The Passing of Risk Does Not Determine the Passing of Property
The department's apparent assumption that the retention of risk by the assessee until the cylinders reached the customer's premises implies that the property in the goods had not passed at the factory gate is legally incorrect.
The Sale of Goods Act, 1930, clearly distinguishes between the passing of property and the passing of risk. Section 26 of the Act lays down the general rule that "unless otherwise agreed, the goods remain at the seller's risk until the property therein is transferred to the buyer, but when the property therein is transferred to the buyer, the goods are at the buyer's risk whether delivery has been made or not".

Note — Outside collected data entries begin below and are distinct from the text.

Relaxed structures: NaBiTi2O6

Biaxial strain was applied to NaBiTi2O6 in the (100) plane. Positive strain is tensile. Indices refer to the conventional cell of the ordered crystal (C2/m). The atoms and the rest of the lattice relaxed, so that the only stress is the imposed one.

NaBiTi2O6 (C2/m), relaxed in r2SCAN (VASP):
{"group": "C2/m", "cell": {"a": 10.791, "b": 5.424, "c": 5.624, "beta": 111.77}, "sites": [["Bi", "2a", 0, 0, 0], ["Na", "2d", 0, 0.5, 0.5], ["O", "4i", 0.1688, 0, 0.8414], ["O", "8j", 0.1299, 0.2504, 0.3484], ["Ti", "4i", 0.2297, 0, 0.5964]]}

NaBiTi2O6 (C2/m), -2% biaxial strain in the (100) plane, relaxed in r2SCAN (VASP):
{"group": "C2/m", "cell": {"a": 10.952, "b": 5.315, "c": 5.512, "beta": 111.45}, "sites": [["Bi", "2a", 0, 0, 0], ["Na", "2d", 0, 0.5, 0.5], ["O", "4i", 0.1702, 0, 0.8517], ["O", "8j", 0.1304, 0.2517, 0.3511], ["Ti", "4i", 0.2298, 0, 0.6004]]}

NaBiTi2O6 (C2/m), -2% biaxial strain in the (100) plane, relaxed in PBE (VASP):
{"group": "C2/m", "cell": {"a": 11.076, "b": 5.351, "c": 5.584, "beta": 111.51}, "sites": [["Bi", "2a", 0, 0, 0], ["Na", "2d", 0, 0.5, 0.5], ["O", "4i", 0.1654, 0, 0.8406], ["O", "8j", 0.1316, 0.2519, 0.3479], ["Ti", "4i", 0.2282, 0, 0.5972]]}

NaBiTi2O6 (C2/m), -1% biaxial strain in the (100) plane, relaxed in r2SCAN (VASP):
{"group": "C2/m", "cell": {"a": 10.871, "b": 5.37, "c": 5.568, "beta": 111.6}, "sites": [["Bi", "2a", 0, 0, 0], ["Na", "2d", 0, 0.5, 0.5], ["O", "4i", 0.1696, 0, 0.8465], ["O", "8j", 0.1301, 0.2511, 0.3497], ["Ti", "4i", 0.2298, 0, 0.5983]]}

NaBiTi2O6 (C2/m), -1% biaxial strain in the (100) plane, relaxed in PBE (VASP):
{"group": "C2/m", "cell": {"a": 10.994, "b": 5.406, "c": 5.641, "beta": 111.65}, "sites": [["Bi", "2a", 0, 0, 0], ["Na", "2d", 0, 0.5, 0.5], ["O", "4i", 0.1647, 0, 0.8357], ["O", "8j", 0.1314, 0.2511, 0.3467], ["Ti", "4i", 0.2282, 0, 0.5953]]}

NaBiTi2O6 (C2/m), +1% biaxial strain in the (100) plane, relaxed in r2SCAN (VASP):
{"group": "C2/m", "cell": {"a": 10.714, "b": 5.478, "c": 5.681, "beta": 111.96}, "sites": [["Bi", "2a", 0, 0, 0], ["Na", "2d", 0, 0.5, 0.5], ["O", "4i", 0.168, 0, 0.8363], ["O", "8j", 0.1296, 0.2497, 0.3471], ["Ti", "4i", 0.2297, 0, 0.5947]]}

NaBiTi2O6 (C2/m), +1% biaxial strain in the (100) plane, relaxed in PBE (VASP):
{"group": "C2/m", "cell": {"a": 10.838, "b": 5.515, "c": 5.755, "beta": 111.99}, "sites": [["Bi", "2a", 0, 0, 0], ["Na", "2d", 0, 0.5, 0.5], ["O", "4i", 0.1633, 0, 0.826], ["O", "8j", 0.131, 0.2496, 0.3441], ["Ti", "4i", 0.2283, 0, 0.5921]]}

NaBiTi2O6 (C2/m), +2% biaxial strain in the (100) plane, relaxed in r2SCAN (VASP):
{"group": "C2/m", "cell": {"a": 10.64, "b": 5.532, "c": 5.737, "beta": 112.17}, "sites": [["Bi", "2a", 0, 0, 0], ["Na", "2d", 0, 0.5, 0.5], ["O", "4i", 0.1671, 0, 0.8313], ["O", "8j", 0.1294, 0.249, 0.3457], ["Ti", "4i", 0.2297, 0, 0.5932]]}

NaBiTi2O6 (C2/m), +2% biaxial strain in the (100) plane, relaxed in PBE (VASP):
{"group": "C2/m", "cell": {"a": 10.762, "b": 5.57, "c": 5.812, "beta": 112.19}, "sites": [["Bi", "2a", 0, 0, 0], ["Na", "2d", 0, 0.5, 0.5], ["O", "4i", 0.1625, 0, 0.8215], ["O", "8j", 0.1309, 0.2489, 0.3428], ["Ti", "4i", 0.2284, 0, 0.5909]]}

NaBiTi2O6 (C2/m), +2% biaxial strain in the (100) plane, other dimensions held, relaxed in r2SCAN (VASP):
{"group": "C2/m", "cell": {"a": 10.821, "b": 5.532, "c": 5.737, "beta": 112.16}, "sites": [["Bi", "2a", 0, 0, 0], ["Na", "2d", 0, 0.5, 0.5], ["O", "4i", 0.1621, 0, 0.8234], ["O", "8j", 0.1315, 0.2493, 0.3438], ["Ti", "4i", 0.2286, 0, 0.5916]]}

NaBiTi2O6 (C2/m), +2% biaxial strain in the (100) plane, other dimensions held, relaxed in PBE (VASP):
{"group": "C2/m", "cell": {"a": 10.944, "b": 5.57, "c": 5.812, "beta": 112.2}, "sites": [["Bi", "2a", 0, 0, 0], ["Na", "2d", 0, 0.5, 0.5], ["O", "4i", 0.1581, 0, 0.8145], ["O", "8j", 0.1329, 0.2491, 0.3412], ["Ti", "4i", 0.2273, 0, 0.5895]]}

However, this rule is subject to exceptions and agreements to the contrary. The fact that the assessee might have contractually agreed to bear the risk of loss or damage during transit until delivery does not, by itself, mean that the property in the goods had not already passed to the buyer at the time of constructive delivery at the factory gate. The passing of risk is a matter of agreement between the parties and is distinct from the transfer of ownership. The department has not provided any evidence to suggest that the property in the goods did not pass to the customers at the factory gate. The emphasis in the order solely on the assessee's responsibility for safe delivery ignores this crucial distinction.
Furthermore, whether the assessee insured the goods during transit is also irrelevant to the determination of when the property passed. Insurable interest does not necessitate ownership; an interest in damage-free transit is sufficient.
Hence factory gate cannot be extended to customer delivery site just because the contract needs doorstep delivery with transport & insurance.